A Leadership Team, Power and Performance
Mini Case Study: Power, Leadership, and Performance
Initial Problem: Leadership team not working well together, low performance, decisions taking too long, and limited innovation or leadership occurring.
Problems with performance and team effectiveness can often be traced to psychological safety and more importantly power. Who has it, who wants it, and what behaviors are rewarded with power — these are all crucial to organisational development.
I remember being brought in to work with a team that was not performing as well as expected. As I began working with the small leadership team we uncovered the root cause of the performance issues. This team was responsible for delivering a product related to people’s health. Because of this, the industry was heavily regulated which had created a culture of perfectionism.
Being detail-oriented was rewarded and members of the leadership team who were less detail-oriented struggled to have a positive impact. Their contributions were not recognised or valued to the same extent as the i-dotted and t-crossers. There was a fear that their mistakes would be weaponized, and lead to a loss of respect and authority. It became clear that the reason work was carried out in this particular way was due to an attempt to feel empowered at the leadership table and not about the best outcome.
Understanding the problem: Culture of perfectionism and fear of being dismissed or criticised, not being important or respected.

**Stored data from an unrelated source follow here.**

{"formula": "dicopper tin trisulfide", "sg": "P-3m1", "xc": "GGA-PBEsol", "average volume per atom [A^3/atom]": 16.3, "expt.": "Cu2SnS3 (Cc): volume 20.11 Å³/atom (diffraction)"}
{"formula": "PuTl3", "sg": "Pm-3m", "xc": "r²SCAN", "average volume per atom [A^3/atom]": 27.0}
{"formula": "B2O6PbSn", "sg": "R-3", "xc": "LAK", "average volume per atom [A^3/atom]": 12.3}
{"formula": "AlHf5Hg4", "sg": "P4/mmm", "xc": "DFT-LDA", "average volume per atom [A^3/atom]": 19.1}
{"formula": "As2CV2", "sg": "R-3m", "xc": "r²SCAN+D3(BJ)", "average volume per atom [A^3/atom]": 14.6}
{"formula": "Cd2CoSn", "sg": "P63/mmc", "xc": "r²SCAN", "average volume per atom [A^3/atom]": 18.8}
{"formula": "Cl5Cs2Tl", "sg": "I4mm", "xc": "GGA-PBEsol", "average volume per atom [A^3/atom]": 35.4, "expt.": "Cl5Cs2Tl (Pnma): volume 32.49 Å³/atom (diffraction)"}
{"formula": "Ag2GeNiSe4", "sg": "I-4", "case": "opposite spins on successive (110) layers", "xc": "HSE", "remark": "doubtful", "average volume per atom [A^3/atom]": 24.7}
{"formula": "Cu2HgS4Ti", "sg": "I-42m", "case": "[100] axis strained uniaxially by +0.75%", "xc": "WC", "average volume per atom [A^3/atom]": 19.9}
{"formula": "S4Te2Ti3", "sg": "C2/m", "xc": "r²SCAN+D3(BJ)", "average volume per atom [A^3/atom]": 22.9}
{"formula": "ordered BaSn0.25Ge0.75O3", "sg": "P1", "case": "-2% equibiaxial strain in (001)", "xc": "HSE", "average volume per atom [A^3/atom]": 17.1}
{"formula": "C36H22Br3N10", "sg": "P-1", "xc": "HSE06+D3(BJ)", "average volume per atom [A^3/atom]": 12.0, "expt.": "volume 12.88 Å³/atom (293 K, diffraction)"}
{"formula": "indium antimonide", "sg": "P-6m2", "xc": "GGA-PBEsol", "average volume per atom [A^3/atom]": 26.0, "expt.": "InSb (F-43m): volume 33.98 Å³/atom (diffraction)"}
{"formula": "B8 barium oxide", "case": "-1.6% equibiaxial strain in (11-20)", "xc": "DFT-LDA", "average volume per atom [A^3/atom]": 19.2}
{"formula": "Ni2PtSe3Te3", "sg": "R3", "xc": "rev-vdW-DF2", "average volume per atom [A^3/atom]": 21.0}
{"formula": "AsF5Fr2O", "sg": "I4mm", "case": "at a pressure of 3 GPa", "xc": "HSE", "average volume per atom [A^3/atom]": 19.7}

Changing an embedded culture is always challenging and at first, there was a pushback against letting go of perfectionism. However, they realised that the fear of being less than perfect was leading to delays, reduced productivity, and a lack of innovation.
My work with the leadership team was helping them to understand where in the production process being detail-oriented added value and where it did not. This resulted in a more dynamic and responsive way of working which led to greater productivity, innovation, and improved relationships.
Solution: Support the team in concentrating on a value add perspective, sharing power, and developing more psychological safety.
A Reflection for you:
- Do you share power, at the board table, in meetings, and in the community?
- If you don’t share power you can’t create safety for others to develop.
- Understanding your relationship with power influences how empowered we are as leaders. And it impacts whether we empower others or stand in their way.